We’ve taken a lot of inspiration from those moments in music documentaries where a record producer sits at a mixing desk, pulls apart a track, and suddenly you hear or see something you’d never consciously noticed before - but once it’s pointed out, you realise how crucial it is to the finished record. That sense of discovery is at the heart of what we’re trying to do.

It’s designed for people who love music not just as something to put on in the background, but as something they’re genuinely curious about – how it comes together, why certain records endure, and what was really happening in the room when they were made.

How did the idea come to fruition?

It grew pretty organically out of a lot of long conversations.

Wez and I have been friends for years and are both the sort of people who can disappear down rabbit holes talking about albums. We’re fascinated by the circumstances around the recording of a record, why a certain song works, or why something made decades ago can still feel so powerful.

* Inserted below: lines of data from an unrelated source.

Properties predicted by machine learning for known or invented materials:

Task: estimate the ML-r²SCAN result for Ca3Ni4As4 (Immm).
Answer: compression modulus 93 GPa

Task: estimate the ML-r²SCAN result for Mg2CuIr (P4/mmm).
Answer: compression modulus 111 GPa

Machine-learning estimates for real and hypothetical materials:

[ML-r2SCAN] ScAu on Ga2AsP(110): interface energy = -0.05 J m-2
| crystal | symmetry | system | functional | remark | result |
|---|---|---|---|---|---|
| PbPd2Se3 | P-3m1 | - | ML-HSE06 hybrid DFT | - | estimated band gap 0.00 eV |
| Y2FePdSb2 | I-42d | - | ML-r2SCAN meta-GGA | without LO-TO splitting | highest zone-center phonon frequency 209 cm-1 |
| CuRu5Zr6(101) surface | Immm | - | ML-r2SCAN meta-GGA | - | surface energy 2.17 J/m2 |
| Sc on amorphous SiO2 | - | - | ML-r2SCAN meta-GGA | a learned potential made the glass; this method failed a lab check | effective work function 3.33 eV |
| LaBS3 | Pna2_1 | - | ML-r2SCAN meta-GGA | - | static dielectric constant 14.4 |
| Hg3Ti2N | P-4c2 | - | ML-r2SCAN+rVV10 | - | formation energy -0.66 eV/atom |
| Ca2AsI (10-14)/trigonal SiO2 (10-10) heterojunction | - | - | ML-r2SCAN+rVV10 with HSE06 band edges | - | valence offset (film less substrate) 4.19 eV |
| FeSc8V7O32 | P1 | interstitial H | ML-HSE06 hybrid DFT | further charges may be stable | transition level above valence band (+1/0) 1.94 eV |
| NiTlS | P2_1/c | - | ML-DFT-LDA | - | formation energy -0.35 eV/atom |
| TiS3 (001)/Ga2AsP (100) [zincblende (110)] heterojunction | - | - | ML-r2SCAN+rVV10 with HSE06 band edges | - | valence offset (film less substrate) -0.60 eV |
| PbTiO3/LaGa0.5Sc0.5O3 heterojunction (substrate: CaHfO3(001)) | - | - | an ML model of a dielectric-dependent hybrid with spin–orbit coupling | this method failed a lab check | electron barrier from the first layer into the second 3.11 eV |
| Fr3RbTlAl3S8 | C2 | - | ML-GW (G0W0@r2SCAN) | - | estimated band gap 3.76 eV |
| film of NiAl (110) on Pd2Si (0001) (Fe2P structure) | - | - | ML-r2SCAN+rVV10 | this method failed a lab check | work of separation 2.87 J/m² |
| Bi12TiO20 | I23 | - | ML-r2SCAN meta-GGA | - | static dielectric constant 47.7 |
| BiTmTe3 | R3m | neutral Te vacancy (V_{Te}), Te-rich conditions | ML-r2SCAN+D4 | - | formation energy 2.11 eV |
| Sr2UO10As2 | I-42m | - | ML-r2SCAN meta-GGA | - | hole mass 8.1 m_e |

At some point we realised there wasn’t really a live space for that kind of deep, nerdy curiosity – especially where the people who actually made the records are the ones telling the story, and can literally show you how things were built. So Deep Dive Live came from that: wanting to create an evening that feels intimate, knowledgeable, and genuinely revealing, rather than just promotional.

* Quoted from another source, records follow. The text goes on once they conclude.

Values estimated by a neural network.

AgGaSSe (space group #9), S vacancy defect, at the allowed chemical potentials that minimize its formation energy / ML-r2SCAN with HSE06 band edges (remark: further charges may be stable) / defect formation energy ΔHD,q (q = +2, EF = EV) 0.60 eV
LiRaYS3 (space group Fmm2), S on Li's site, in the growth that favours it most / ML-r2SCAN+rVV10 with HSE06 band edges (remark: further charges may be stable) / defect formation energy ΔHD,q (q = +2, EF = EV) -0.02 eV
gallium orthotantalate (space group #12), Ti dopant on a Ta site, at the allowed chemical potentials that minimize its formation energy / ML-r2SCAN with HSE06 band edges (remark: further charges may be stable) / defect formation energy ΔHD,q (q = +2, EF = EV) -0.04 eV
CdHg3S4 (space group #121), Hg-on-Cd antisite, at the allowed chemical potentials that minimize its formation energy / ML-r2SCAN+rVV10 with HSE06 band edges (remark: further charges may be stable) / defect formation energy ΔHD,q (q = +2, EF = EV) 0.24 eV
Ba2CaP4Sc2 (space group #12), Ca-on-Ba antisite, at the allowed chemical potentials that minimize its formation energy / ML-r2SCAN+rVV10 with HSE06 band edges (remark: further charges may be stable) / defect formation energy ΔHD,q (q = +2, EF = EV) 1.13 eV
Sr2YSbO6 (space group P21/c), N on Sb's site, in the growth that favours it most / ML-r2SCAN with HSE06 band edges (remark: further charges may be stable) / defect formation energy ΔHD,q (q = +2, EF = EV) 3.29 eV
SiC (space group P63mc), C on Si's site, in the growth that favours it most / ML-r2SCAN with HSE06 band edges (remark: further charges may be stable) / defect formation energy ΔHD,q (q = +2, EF = EV) 3.71 eV
Ga3AlO6 (space group R-3), N on O's site, in the growth that favours it most / ML-r2SCAN with HSE06 band edges (remark: further charges may be stable) / defect formation energy ΔHD,q (q = +2, EF = EV) -0.06 eV
Ca2ZnSe3 (space group Cc), Zn on Ca's site, in the growth that favours it most / ML-r2SCAN+rVV10 with HSE06 band edges (remark: further charges may be stable) / defect formation energy ΔHD,q (q = +2, EF = EV) 0.26 eV
potassium orthotungstate (space group #12), K vacancy defect, at the allowed chemical potentials that minimize its formation energy / ML-r2SCAN with HSE06 band edges (remark: further charges may be stable) / defect formation energy ΔHD,q (q = +2, EF = EV) 1.55 eV
BaLi(BO3)F2 (space group P63/m), Li vacancy, in the growth that favours it most / ML-r2SCAN with HSE06 band edges (remark: further charges may be stable) / defect formation energy ΔHD,q (q = +2, EF = EV) 1.62 eV
GaLiO4Ti (space group #158), N dopant on an O site, at the allowed chemical potentials that minimize its formation energy / ML-r2SCAN with HSE06 band edges (remark: further charges may be stable) / defect formation energy ΔHD,q (q = +2, EF = EV) -0.45 eV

Values estimated by a neural network (not calculations):

Y$_{3}$Si/alumina stack, with 2 O/nm² at the interface by ML-r2SCAN meta-GGA (remark: a learned potential made the glass) -> unrelaxed work of separation 3.64 J/m²
crystalline HfTcN2 on amorphous Al2O3 by ML-r2SCAN meta-GGA (remark: a learned potential made the glass) -> unrelaxed work of separation 1.81 J/m²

HfPdCu6 (#123) / ML-r2SCAN / permittivity at 633 nm (ε1) -0.1
Y3MgAg (#63) / ML-r2SCAN / permittivity at 633 nm (ε1) -1.7
Ca2Rh5ZnB2 (#127) / ML-r2SCAN / permittivity at 633 nm (ε1) 0.0
La3Sc2Ag3 (#71) / ML-r2SCAN / permittivity at 633 nm (ε1) -5.3
MnAl2VFe2Ir2 (#216) / ML-r2SCAN / permittivity at 633 nm (ε1) 9.7
Ca2NiZn3Sn4 (Cmme) / ML-r2SCAN / permittivity at 633 nm (ε1) 0.4
PdCu2Ru4 (#139) / ML-r2SCAN / permittivity at 633 nm (ε1) -21.5
La2Pt3InGa4 (#115) / ML-r2SCAN / permittivity at 633 nm (ε1) -3.0
Mg3GaAgRh5 (Cm) / ML-r2SCAN / permittivity at 633 nm (ε1) -4.4
ZrWMnFe (#216) / ML-r2SCAN / permittivity at 633 nm (ε1) 2.2
Nb2Mn (#139) / ML-r2SCAN / permittivity at 633 nm (ε1) 4.8
BaAu6S (R-3m) / ML-r2SCAN / permittivity at 633 nm (ε1) 3.3
Sc3ZrPt2 (#26) / ML-r2SCAN / permittivity at 633 nm (ε1) 1.2
Mg2Pt3Al5 (Cmc21) / ML-r2SCAN / permittivity at 633 nm (ε1) -10.4
Ca4MgZn3 (#166) / ML-r2SCAN / permittivity at 633 nm (ε1) -2.9
Al2Ga3Mg (#63) / ML-r2SCAN / permittivity at 633 nm (ε1) -45.7
AgCu3Se2 (#12) / ML-r2SCAN / permittivity at 633 nm (ε1) 11.5
Cu4NiPt3 (#139) / ML-r2SCAN / permittivity at 633 nm (ε1) -11.5
Sc3Ag3Au2La (#189) / ML-r2SCAN / permittivity at 633 nm (ε1) -5.2
CaLa3Ga4 (Pmm2) / ML-r2SCAN / permittivity at 633 nm (ε1) 1.3
Zr2Sc2Zn8As3Au8 (#44) / ML-r2SCAN / permittivity at 633 nm (ε1) 3.6
Ta12Pb3As (#47) / ML-r2SCAN / permittivity at 633 nm (ε1) 5.3
Sc2GeAgO (#123) / ML-r2SCAN / permittivity at 633 nm (ε1) 5.0
MnNi5Bi (#48) / ML-r2SCAN / permittivity at 633 nm (ε1) -7.3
Within ML-r2SCAN+rVV10, a-ZrBaOx (Zr:Ba = 88:12) (remark: a learned potential made the glass) is found to have a density ρ of 5.42 g/cc.
P4_2/mmc PtS (112) grown on Pbam PbZrO3 (001) was studied in ML-r2SCAN+rVV10 with HSE06 band edges, where its VBO (PtS − PbZrO3) equals 1.20 eV.
Within ML-r2SCAN, BiSc3O6 in P21 is found to have a shear modulus G of 66 GPa.
V15NbSi8O56 in R3 was studied in ML-r2SCAN, where its formation energy from the elements equals -2.63 eV atom⁻¹.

Starting with Suede’s debut album felt right because it’s such an important British record, and Ed Buller’s perspective on that period is fascinating.

What makes Deep Dive Live different to a normal playback event?

Most playback events are about celebrating the finished record, which is great. But Deep Dive Live is more about the process behind it.

Instead of simply listening through an album from start to finish, the night is structured as a journey through how the music came into being: the false starts, the breakthroughs, the technical choices, the creative tensions, and the moments that changed the direction of the record. 

Having the producer on stage makes a huge difference too. You’re hearing from someone who was in the room while it happened – someone who can pull up a demo, isolate a part of a track, or share something from their personal archive – not just someone looking back from the outside. It turns the album into a story, rather than just a set of songs.

What do you want audiences to take away after a Deep Dive Live night?

Ideally, two things.

First, a deeper connection to an album they already love – hearing it differently, noticing details they hadn’t before, and understanding what went into making it what it is.

And second, a renewed appreciation for the craft behind records in general. How much thought, trial and error, and human decision-making sits behind music that can sometimes feel effortless when you listen to it.

If people leave feeling inspired, slightly more obsessed with music than when they arrived, and keen for the next Deep Dive Live, then we’ve done our job.